Furthermore, $\cos(2\theta) = \cos\alpha$, so $2\theta = \alpha + 2k\pi$ where $k \in \mathbb{Z}$, or $2\theta = -\alpha + 2l\pi$ where $l \in \mathbb{Z}$.

Likewise, $\sin(2\theta) = \sin\alpha$, so $2\theta = \alpha + 2m\pi$ where $m \in \mathbb{Z}$, or $2\theta = \pi - \alpha + 2n\pi$ where $n \in \mathbb{Z}$.

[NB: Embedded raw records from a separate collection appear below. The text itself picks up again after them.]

H 0.011 1.778 2.157
H 9.688 2.19 2.153
H 1.414 8.42 2.3
C 2.173 4.934 2.484
O 6.554 6.802 2.513
O 2.045 11.811 2.481
O 6.484 1.412 2.583
Si 6.816 -0.15 2.713
C 9.553 3.1 2.738
O 8.966 5.818 2.716
C 0.397 8.318 2.695
O 5.247 11.25 2.676
H 2.06 3.905 2.839
H 3.101 5.337 2.906
H 1.339 5.525 2.875
Si 11.65 9.748 2.946
Si 5.218 2.311 3.053
O 4.818 8.685 3.092
H 10.474 3.296 3.3
H 8.754 2.925 3.466
O 5.799 3.758 3.483
Si 7.759 6.508 3.536
O 10.132 9.592 3.479
H 0.447 7.644 3.558
O 7.588 11.814 3.735
Si 4.812 10.135 3.786
Si 2.061 11.403 4.058
O 8.284 7.869 4.212
O 3.344 10.453 4.343
O 4.532 1.662 4.366
O 0.685 10.609 4.374
O 7.155 5.599 4.734
Si 9.363 8.943 4.73
Si 6.224 4.306 4.946
O 5.928 10.18 4.971
H 10.276 5.227 5.052
Si 7.297 11.051 5.137
O 2.397 0.472 5.279
O 8.552 10.116 5.493
Si 3.712 1.308 5.716
O 7.121 3.161 5.707
O 10.443 8.287 5.714
O 4.864 4.649 5.776
C 10.202 5.462 6.12
H 9.142 5.521 6.383
O 3.31 2.652 6.521
Si 11.051 7.033 6.531
O 0.725 7.113 6.466
O 7.27 -0.116 6.574
O 4.643 0.384 6.668
H 10.634 4.624 6.679
Si 3.743 4.174 6.865
O 2.399 5.08 6.851
Si 7.38 3.067 7.314
H 7.404 9.04 7.323
Si 1.885 6.512 7.427
Si 6.034 0.396 7.496
O 3.196 7.473 7.483
O 8.878 2.774 7.83
O 6.374 1.925 7.908
O 6.993 4.539 7.858
O 10.897 7.395 8.117
O 4.417 4.324 8.344
C 7.602 9.405 8.333
H 2.122 9.629 8.332
H 8.463 10.075 8.289
O 5.634 6.683 8.352
H 10.245 0.474 8.488
O 5.73 11.656 8.53
Si 4.358 7.659 8.6
O 4.816 9.195 8.604
Si 5.789 5.12 8.756
H 1.1 10.997 8.773
O 1.216 6.417 8.917
H 7.882 8.528 8.926
Si 6.071 10.139 9.034
C 1.94 10.376 9.109
H 2.822 11.016 9.169
H 8.813 0.064 9.443
C 9.716 0.686 9.422
Si 9.216 2.455 9.422
Si -0.067 7.168 9.623
H 3.557 1.399 9.82
O 10.384 3.449 9.954
O 3.765 7.157 10.003
H 10.335 0.395 10.269
O 7.861 2.799 10.269
O 6.19 4.892 10.303
O 11.092 5.964 10.322
O 0.328 8.497 10.455
Si 1.463 9.649 10.729
O 6.127 10.181 10.66
H 9.271 10.119 10.825
C 3.353 1.159 10.871
H 2.279 0.99 10.974
Si 11.005 4.504 11.012
H 3.878 0.227 11.108
H 8.813 8.424 11.08
Si 6.806 3.641 11.162

Relaxed structures: VTiSi2

In VTiSi2, every Ti atom was replaced by Mo, Hf, Ta or W. Each began in the structure of VTiSi2, and the atoms and the lattice relaxed within its symmetry.

VHfSi2 (Pmmm), unstable to distortion according to a learned potential, relaxed in LDA (VASP):
{"group": "Pmmm", "cell": {"a": 3.543, "b": 3.842, "c": 4.249}, "sites": [["Hf", "1d", 0.5, 0, 0.5], ["Si", "1f", 0.5, 0.5, 0], ["Si", "1g", 0, 0.5, 0.5], ["V", "1a", 0, 0, 0]]}

VHfSi2 (Pmmm), held on the lattice of VTiSi2, relaxed in LDA (VASP):
{"group": "Pmmm", "cell": {"a": 3.387, "b": 3.746, "c": 4.114}, "sites": [["Hf", "1d", 0.5, 0, 0.5], ["Si", "1f", 0.5, 0.5, 0], ["Si", "1g", 0, 0.5, 0.5], ["V", "1a", 0, 0, 0]]}

Relaxed point defects in Mg3Ta4O12F2 (C2/c)

Each is one defect in a periodic cell, named by the atoms that it adds and removes. Nearby atoms may have rearranged, and its site needn't be the most stable one. Unless it was free, the lattice is the bulk crystal's, which may come from another functional.

Mg in place of one O atom (F16Mg25O95Ta32, charge -2), loosely relaxed in r2SCAN:
168
Lattice="0 -11.4129 0 0.8795 -5.7065 -10.0979 16.5997 2.8532 0.2392" pbc="T T T"
O 11.46 -12.055 -9.921
O 6.577 -10.748 -9.937
O 16.089 -12.01 -9.6
O 16.075 -6.315 -9.603
O 16.313 -9.208 -9.518
O 16.321 -3.494 -9.51
O 4.431 -12.102 -9.342
O 4.236 -9.309 -9.317
Mg 10.269 -10.517 -9.195
O 4.299 -6.544 -9.163
Mg 10.446 -4.717 -9.221
O 4.189 -14.857 -9.137
F 9.089 -14.77 -9.126
Ta 12.564 -13.222 -9.061
Ta 12.572 -7.542 -9.063
F 8.928 -9.099 -9.03
Mg 0.839 -16.214 -8.819
Mg 0.819 -10.542 -8.814
Ta 15.134 -10.39 -8.827
Ta 15.139 -4.686 -8.833
F 9.094 -6.314 -8.66
Ta 2.982 -13.265 -8.623
Ta 2.916 -7.628 -8.513
Ta 5.501 -4.828 -8.546
F 9.137 -11.992 -8.409
Ta 5.504 -10.442 -8.357
Mg 7.766 -13.459 -8.219
Mg 7.617 -7.734 -8.154
O 13.839 -12.114 -8.056
O 13.668 -9.263 -8.088
O 13.838 -6.423 -8.058
O 13.675 -3.568 -8.085
O 1.768 -12.092 -7.878
O 1.722 -6.397 -7.871
O 1.962 -14.858 -7.762
O 1.98 -9.25 -7.721
O 6.79 -3.686 -7.677
O 11.535 -13.648 -7.485
O 6.366 -12.071 -7.467
O 6.625 -9.294 -7.476
O 11.519 -7.93 -7.491
O 11.249 -10.719 -7.399
O 6.352 -6.382 -7.381
O 11.241 -5.031 -7.416
O 15.856 -10.792 -7.08
O 15.857 -5.096 -7.083
O 16.086 -7.921 -6.976
O 16.082 -2.199 -6.989
O 4.024 -13.567 -6.801
O 4.216 -10.754 -6.806
O 3.995 -7.911 -6.77
Mg 10.084 -12.278 -6.685
Mg 10.1 -6.576 -6.713
O 4.172 -5.043 -6.718
F 8.761 -7.958 -6.555
F 8.782 -13.708 -6.513
Ta 12.351 -9.552 -6.535
Ta 12.355 -3.86 -6.545
Ta 14.921 -12.412 -6.315
Mg 0.62 -12.34 -6.251
Ta 14.922 -6.719 -6.305
Mg 0.579 -6.619 -6.253
Ta 2.789 -3.876 -6.062
Ta 2.826 -9.611 -5.989
Ta 5.331 -12.483 -5.887
F 8.957 -10.805 -5.895
Ta 5.278 -6.704 -5.855
F 8.948 -5.151 -5.932
Mg 7.517 -3.8 -5.829
Mg 7.552 -9.426 -5.7
O 13.452 -7.829 -5.565
O 13.463 -2.141 -5.575
O 13.615 -10.678 -5.529
O 13.617 -4.98 -5.533
O 1.562 -5.056 -5.378
O 1.59 -10.785 -5.329
O 1.818 -13.682 -5.222
O 1.794 -8 -5.221
O 6.229 -10.854 -4.965
O 11.317 -9.15 -4.953
O 6.437 -7.868 -5.012
O 11.322 -3.465 -4.966
O 6.45 -2.247 -5.048
O 11.059 -12.083 -4.882
O 11.042 -6.363 -4.897
O 6.164 -5.106 -4.887
O 15.651 -6.316 -4.559
O 15.641 -0.608 -4.565
O 15.867 -3.504 -4.451
O 15.877 -9.204 -4.448
O 4.072 -12.177 -4.325
O 3.9 -9.312 -4.33
O 3.842 -3.58 -4.284
Mg 9.906 -10.512 -4.182
O 4.022 -6.459 -4.211
Mg 9.873 -4.826 -4.184
F 8.567 -9.111 -3.999
Ta 12.131 -7.528 -4.019
F 8.554 -3.423 -4.011
Ta 12.164 -1.85 -4.042
Ta 14.704 -10.399 -3.786
Mg 0.387 -4.819 -3.763
Ta 14.689 -4.703 -3.783
Mg 0.426 -10.502 -3.705
Ta 2.572 -7.654 -3.476
Ta 2.63 -1.843 -3.474
F 8.721 -6.258 -3.385
F 8.791 -0.601 -3.377
Ta 5.256 -10.512 -3.344
Ta 5.125 -4.701 -3.332
Mg 7.337 -1.992 -3.269
Mg 7.328 -7.649 -3.234
O 13.264 -9.244 -3.036
O 13.416 -6.418 -3.006
O 13.243 -3.575 -3.032
O 13.409 -0.725 -3.011
O 1.341 -12.114 -2.857
O 1.372 -6.411 -2.864
O 1.559 -3.489 -2.756
O 1.686 -9.211 -2.699
O 6.238 -9.201 -2.503
O 6.261 -3.534 -2.475
O 11.121 -2.249 -2.452
O 10.881 -10.681 -2.393
O 11.106 -7.905 -2.43
O 5.965 -6.303 -2.356
O 10.82 -5.01 -2.363
O 6.122 -0.563 -2.357
O 3.767 -10.834 -2.027
O 15.433 -5.092 -2.036

67
Lattice="9.801 0 -6.9226 0 12.8326 0 2.4798 0 13.8863" pbc="T T T"
In 9.769 9.566 -6.779
Te 8.701 3.054 -6.146
Te 8.753 11.898 -5.775
In 8.637 7.394 -3.527
In 8.532 3.341 -3.338
In 5.002 1.249 -3.214
Te 7.535 9.841 -2.736
P 7.304 5.453 -2.608
P 3.642 7.467 -2.56
Te 7.542 1.003 -2.299
In 7.354 5.522 -0.058
In 3.609 3.369 -0.011
In 10.982 3.523 0.03
In 3.663 7.517 0.029
In 7.369 9.479 0.046
In 3.71 11.702 0.211
Te 9.549 1.195 0.848
Te 6.265 3.139 0.826
Te 2.124 1.143 0.865
P 2.421 5.453 0.901
P 9.718 5.536 0.93
P 6.077 7.477 0.893
P 2.428 9.576 0.915
P 9.791 9.585 0.907
Te 6.367 11.862 0.854
In 2.458 5.42 3.493
In 9.811 5.386 3.513
In 6.17 7.4 3.455
In 2.397 9.542 3.467
In 9.786 9.495 3.458
Te 5.282 0.581 3.564
In 9.868 1.257 3.651
In 6.033 3.265 3.741
In 2.591 1.337 3.8
Te 5.069 9.864 4.26
Te 0.996 11.842 4.336
Te 8.359 11.753 4.344
P 8.534 3.332 4.398
P 1.159 3.416 4.383
P 4.868 5.449 4.387
P 1.213 7.479 4.385
P 8.57 7.452 4.395
Te 4.315 2.082 6.134
In 8.509 3.366 6.945
In 4.864 5.527 6.962
In 1.252 7.542 6.978
In 8.57 7.475 6.979
In 4.896 9.69 7.086
In 8.72 11.612 7.149
In 1.291 11.706 7.139
P 11.014 7.448 7.814
P 3.676 7.586 7.822
Te 7.168 1.05 7.868
P 7.294 5.424 7.855
P 7.352 9.554 7.852
P 3.493 3.656 7.96
Te 3.756 11.856 8.285
In 7.359 5.398 10.439
In 3.722 7.411 10.376
In 7.324 9.528 10.407
In 3.68 3.251 10.461
Te 2.631 9.858 11.236
P 6.119 3.336 11.311
P 2.459 5.392 11.267
Te 5.874 11.798 11.279
Te 2.581 0.996 11.576
In 2.52 5.483 13.814

One interstitial P atom (In30P19Te18, charge -3), loosely relaxed in r2SCAN+rVV10:
67
Lattice="9.801 0 -6.9226 0 12.8326 0 2.4798 0 13.8863" pbc="T T T"
Te 8.746 3.055 -6.07
Te 8.689 11.821 -5.748
In 8.624 7.408 -3.524
In 8.57 3.303 -3.256
Te 7.225 0.937 -2.793
Te 7.48 9.85 -2.68
P 7.309 5.433 -2.6
Te 9.307 0.919 -0.278
In 3.662 3.342 -0.033
In 7.402 5.504 -0.04
In 3.667 7.473 -0.03
In 7.331 9.586 0.126
In 3.725 11.675 0.105
In 10.742 3.234 0.419
In 11.062 11.761 0.714
Te 6.318 3.031 0.761
P 2.416 9.542 0.763
Te 2.209 1.115 0.948
P 2.434 5.412 0.851
P 9.78 5.565 0.878
P 6.08 7.465 0.857
P 9.778 9.516 0.878
Te 6.235 11.89 1.131
P 9.232 2.248 2.38
In 10.625 0.259 3.123
In 2.387 9.552 3.311
In 2.364 5.312 3.45
In 9.764 5.481 3.45
In 6.116 7.359 3.417
In 9.626 9.42 3.42
In 6.143 3.35 3.602
In 2.393 1.26 3.784
P 8.616 3.387 4.239
Te 5.065 9.813 4.19
P 4.805 5.397 4.319
P 1.232 7.466 4.272
Te 8.34 11.718 4.328
P 8.478 7.424 4.426
Te 5.023 1.007 4.452
Te 1.086 11.678 4.474
P 1.165 3.372 4.571
In 8.598 3.286 6.815
In 1.243 7.536 6.847
In 4.931 5.395 6.882
In 8.606 7.418 6.997
In 4.957 9.475 6.985
In 12.23 9.572 6.997
In 8.65 11.59 7.095
Te 6.981 1.052 7.535
Te 3.754 2.966 7.74
P 7.345 5.344 7.812
P 3.667 7.415 7.759
P 11.049 7.432 7.793
P 7.378 9.472 7.845
Te 4.035 11.849 7.87
In 7.158 1.319 10.333
In 3.736 7.393 10.323
In 7.371 5.385 10.392
In 7.284 9.562 10.392
In 3.58 3.285 10.535
Te 2.525 9.807 11.104
P 2.399 5.445 11.23
Te 5.747 11.789 11.197
P 6.041 3.397 11.289
P 6.128 7.451 11.274
Te 2.707 1.1 11.909
In 2.525 5.442 13.786

Relaxed point defects in InAsS3 (Cmc21)

Each is one defect in a periodic cell, named by the atoms that it adds and removes. Nearby atoms may have rearranged, and its site needn't be the most stable one. Unless it was free, the lattice is the bulk crystal's, which may come from another functional.

Hf in place of one As atom (As9HfIn10S30, charge +1), loosely relaxed in r2SCAN+rVV10:
50
Lattice="7.3838 0 -6.3135 5.5379 9.3565 0 5.5379 -9.3565 6.3135" pbc="T T T"
S 9.141 4.721 -5.401
S 9.243 -1.586 -4.298
S 11.086 7.762 -4.274
S 11.077 1.51 -4.182
S 7.392 1.461 -4.142
As 12.801 2.737 -3.151
In 12.95 6.308 -3.168
As 9.134 2.717 -3.14
As 5.469 2.752 -3.139
In 9.281 6.3 -3.115
S 9.275 -4.671 -2.225
S 7.438 4.69 -2.199
S 11.14 4.673 -2.205
S 5.523 1.631 -1.144
S 9.191 1.62 -1.131
S 12.877 1.616 -1.135
S 16.538 1.581 -1.124
S 11.074 -1.566 -1.033
S 14.803 -1.576 -1.042
S 3.725 -1.488 -0.977
S 7.397 -1.477 -1.007
In 12.897 -6.473 -0.007
In 9.193 -6.267 -0.048
Hf 12.953 -2.926 -0.009
As 5.59 -2.713 0.01
As 9.236 -2.698 -0.02
As 16.701 -2.696 0.001
In 11.05 3.049 0.017
In 3.679 3.077 -0.013
In 7.369 3.082 0.015
As 7.438 6.655 0.007
S 11.157 -4.613 0.901
S 5.519 4.665 0.949
S 7.377 -4.706 0.965
S 9.233 4.679 0.956
S 5.569 -1.598 2.028
S 9.269 -1.59 2.003
S 9.209 -7.82 2.146
S 12.947 -1.663 2.093
S 7.435 1.499 2.15
S 11.126 1.478 2.147
As 7.346 -6.664 3.149
In 3.707 -3.055 3.108
In 7.443 -3.058 3.101
In 11.102 -3.027 3.203
As 9.126 2.715 3.151
S 9.293 -4.656 4.103
S 5.575 -4.552 4.233
S 7.412 -7.786 5.191
S 11.072 -1.458 5.344

Hf in place of one As atom (As9HfIn10S30, charge -1), loosely relaxed in r2SCAN+rVV10:
50
Lattice="7.3838 0 -6.3135 5.5379 9.3565 0 5.5379 -9.3565 6.3135" pbc="T T T"
S 9.481 4.846 -5.35
S 9.227 -1.566 -4.276
S 11.059 7.779 -4.29
S 11.107 1.499 -4.207
S 7.448 1.301 -4.008
As 5.491 2.693 -3.198
As 12.803 2.758 -3.179
As 9.129 2.662 -3.138
In 12.922 6.337 -3.133
In 9.254 6.402 -3.049
S 9.28 -4.671 -2.218
S 7.463 4.677 -2.22
S 11.125 4.69 -2.205
S 16.511 1.509 -1.167
S 5.553 1.647 -1.174
S 7.214 -1.385 -1.116
S 9.227 1.633 -1.107
S 12.829 1.594 -1.148
S 11.234 -1.73 -1.009
S 14.69 -1.736 -0.99
S 3.699 -1.408 -0.956
In 9.164 -6.366 -0.081
As 5.623 -2.605 -0.059
In 3.726 3.057 -0.064
Hf 12.942 -3.529 0.013
As 9.419 -2.754 0.013
In 11.066 3.116 0.018
In 7.385 3.15 -0.007
As 7.363 6.739 -0.015
In 12.873 -6.559 0.073
As 16.494 -2.771 0.05
S 7.423 -4.729 0.94
S 10.82 -4.478 0.926
S 5.532 4.647 0.971
S 9.24 4.633 0.988
S 12.951 -1.827 1.957
S 5.577 -1.528 1.988
S 9.315 -1.535 2.002
S 9.308 -7.869 2.111
S 7.388 1.52 2.111
S 11.112 1.49 2.168
In 3.719 -3.025 3.053
In 7.48 -2.99 3.051
As 9.121 2.697 3.148
As 7.318 -6.664 3.158
In 11.13 -2.902 3.305
S 5.643 -4.585 4.026
S 9.341 -4.654 4.083
S 7.429 -7.781 5.165
S 11.219 -1.368 5.358

Hf in place of one As atom (As9HfIn10S30, charge -3), loosely relaxed in r2SCAN+rVV10:
50
Lattice="7.3838 0 -6.3135 5.5379 9.3565 0 5.5379 -9.3565 6.3135" pbc="T T T"
S 11.353 1.494 -4.418
S 10.973 7.719 -4.248
S 9.314 -1.579 -4.122
S 7.326 0.534 -3.868
As 6.096 2.327 -3.254
As 8.582 2.334 -3.275
As 12.783 2.727 -3.278
In 12.94 6.35 -3.09
In 9.216 6.353 -3.025
S 11.074 4.734 -2.234
S 9.26 -4.593 -2.136
S 7.378 4.977 -2.036
S 12.805 1.621 -1.235
S 16.514 1.53 -1.145
S 5.652 1.688 -1.101
S 9.087 1.684 -1.087
S 11.083 -1.482 -0.984
S 14.725 -1.517 -1.026
S 7.233 -1.425 -1.013
S 3.716 -1.377 -0.908
In 9.162 -6.325 -0.064
In 3.716 3.097 -0.139
In 11.017 3.119 -0.117
Hf 12.9 -2.922 0.025
As 16.456 -2.755 0.043
As 5.59 -2.637 -0.02
As 7.371 6.751 0.016
As 9.403 -2.746 0.063
In 7.354 3.185 0.064
In 12.934 -6.655 0.215
S 7.375 -4.666 0.923
S 11.009 -4.431 0.911
S 14.825 -4.426 0.862
S 9.243 4.661 1.003
S 5.481 4.786 0.955
S 8.887 -7.912 1.917
S 5.592 -1.603 2.071
S 9.241 -1.561 2.076
S 12.906 -1.607 2.108
S 10.983 1.496 2.091
S 7.443 1.537 2.161
As 7.375 -6.731 3.019
In 3.73 -3.088 3.137
In 7.413 -3.108 3.116
As 9.17 2.678 3.171
In 11.068 -2.875 3.351
S 9.277 -4.596 4.074
S 5.547 -4.516 4.296
S 7.497 -7.8 5.081
S 11.182 -1.329 5.45

Hf in place of one As atom (As9HfIn10S30, charge -2, atomic moments summing to 0.6 μB), loosely relaxed in r2SCAN+rVV10:
50
Lattice="7.3838 0 -6.3135 5.5379 9.3565 0 5.5379 -9.3565 6.3135" pbc="T T T"
S 9.479 4.847 -5.382
S 11.045 7.764 -4.276
S 9.227 -1.575 -4.233
S 11.079 1.479 -4.213
S 7.468 1.269 -4.016
As 9.124 2.624 -3.155
As 5.53 2.689 -3.226
As 12.771 2.698 -3.208
In 12.914 6.33 -3.086
In 9.249 6.407 -2.99
S 9.247 -4.609 -2.206
S 7.431 4.723 -2.216
S 11.082 4.74 -2.188
S 16.488 1.457 -1.154
S 12.827 1.558 -1.167
S 5.575 1.658 -1.192
S 7.142 -1.35 -1.103
S 9.223 1.617 -1.106
S 11.234 -1.715 -0.981
S 14.661 -1.732 -0.963
S 3.696 -1.391 -0.894
In 9.168 -6.363 -0.137
In 3.725 3.066 -0.111
In 12.88 -6.557 0.015
Hf 12.928 -3.499 0.022
As 9.417 -2.759 0.014
As 5.604 -2.601 -0.045
In 11.09 3.093 0.021
In 7.385 3.171 -0.022
As 7.361 6.758 0.017
As 16.467 -2.774 0.067
S 7.428 -4.731 0.928
S 10.814 -4.48 0.889
S 5.514 4.625 0.971
S 9.253 4.585 0.998
S 12.967 -1.83 1.969
S 5.562 -1.549 2.033
S 9.314 -1.526 2.041
S 9.364 -7.877 2.107
S 11.372 1.406 2.079
S 7.314 1.476 2.112
As 7.39 -6.714 3.077
In 3.719 -3.07 3.084
In 7.473 -3.015 3.069
As 9.056 2.53 3.095
In 11.125 -2.855 3.345
S 5.629 -4.591 4.036
S 9.363 -4.61 4.059
S 7.472 -7.792 5.16
S 11.279 -1.322 5.376

Hf in place of one As atom (As9HfIn10S30, atomic moments summing to 0.6 μB), loosely relaxed in r2SCAN+rVV10:
50
Lattice="7.3838 0 -6.3135 5.5379 9.3565 0 5.5379 -9.3565 6.3135" pbc="T T T"
S 9.124 4.705 -5.411
S 9.249 -1.585 -4.308
S 11.075 7.769 -4.287
S 11.078 1.524 -4.171
S 7.395 1.379 -4.035
In 12.948 6.316 -3.182
As 5.491 2.731 -3.132
As 9.129 2.694 -3.112
As 12.807 2.757 -3.149
In 9.274 6.28 -3.146
S 9.278 -4.664 -2.23
S 7.433 4.685 -2.197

The only possibility for $2\theta$ that will give both $\cos(2\theta) = \cos\alpha$ and $\sin(2\theta) = \sin\alpha$ is $2\theta = \alpha + 2k\pi$ for some $k \in \mathbb{Z}$. Therefore $\theta = \frac{\alpha}{2} + k\pi$ where there are no restrictions on $k$, other than being an integer. So the complete set of solutions to $w^2 = z$ is

$$\left\{\sqrt{r}\left(\cos\left(\frac{\alpha}{2}+k\pi\right) + i\sin\left(\frac{\alpha}{2} + k\pi\right)\right) \mid k \in \mathbb{Z}\right\}.$$

However, as $\cos$ and $\sin$ are $2\pi$-periodic, there are many different values of $k$ which gives the same complex number. If $k$ is even, then $k = 2t$ for some $t \in \mathbb{Z}$, so

$$\begin{align*} \sqrt{r}\left(\cos\left(\frac{\alpha}{2}+k\pi\right) + i\sin\left(\frac{\alpha}{2} + k\pi\right)\right) &= \sqrt{r}\left(\cos\left(\frac{\alpha}{2}+2t\pi\right) + i\sin\left(\frac{\alpha}{2} + 2t\pi\right)\right)\\ &= \sqrt{r}\left(\cos\left(\frac{\alpha}{2}\right) + i\sin\left(\frac{\alpha}{2}\right)\right). \end{align*}$$

If $k$ is odd, then $k = 2t+1$ for some $t \in \mathbb{Z}$, so

$$\begin{align*} \sqrt{r}\left(\cos\left(\frac{\alpha}{2}+k\pi\right) + i\sin\left(\frac{\alpha}{2} + k\pi\right)\right) &= \sqrt{r}\left(\cos\left(\frac{\alpha}{2}+(2t+1)\pi\right) + i\sin\left(\frac{\alpha}{2} + (2t+1)\pi\right)\right)\\ &= \sqrt{r}\left(\cos\left(\frac{\alpha}{2}+\pi+2t\pi\right) + i\sin\left(\frac{\alpha}{2} + \pi 2t\pi\right)\right)\\ &= \sqrt{r}\left(\cos\left(\frac{\alpha}{2} + \pi\right) + i\sin\left(\frac{\alpha}{2}+\pi\right)\right). \end{align*}$$

Using the fact that $\cos(\beta + \pi) = -\cos\beta$ and $\sin(\beta + \pi) = -\sin\beta$ we can simplify this further:

$$\sqrt{r}\left(\cos\left(\frac{\alpha}{2} + \pi\right) + i\sin\left(\frac{\alpha}{2}+\pi\right)\right) = -\sqrt{r}\left(\cos\left(\frac{\alpha}{2}\right) + i\sin\left(\frac{\alpha}{2}\right)\right).$$

Therefore, the two solutions to $w^2 = z$ are $\pm\sqrt{r}\left(\cos\left(\frac{\alpha}{2}\right) + i\sin\left(\frac{\alpha}{2}\right)\right)$; note that these are distinct, so there are actually two different solutions.

---

In general, if you were trying to solve $w^n = z$ with $z \neq 0$, you could use the same method as above. When it came to determine which $k$ gave different complex numbers, you'd consider $k$ modulo $n$, i.e. write $k = nt + j$ where $j = 0, 1, \dots, n - 1$. You'd then find $n$ distinct solutions corresponding to the different values of $j$. Usually, you would have to stop here, as there won't be a corresponding trigonometric formula to simplify the complex numbers (as there was above for the phase shift $\pi$).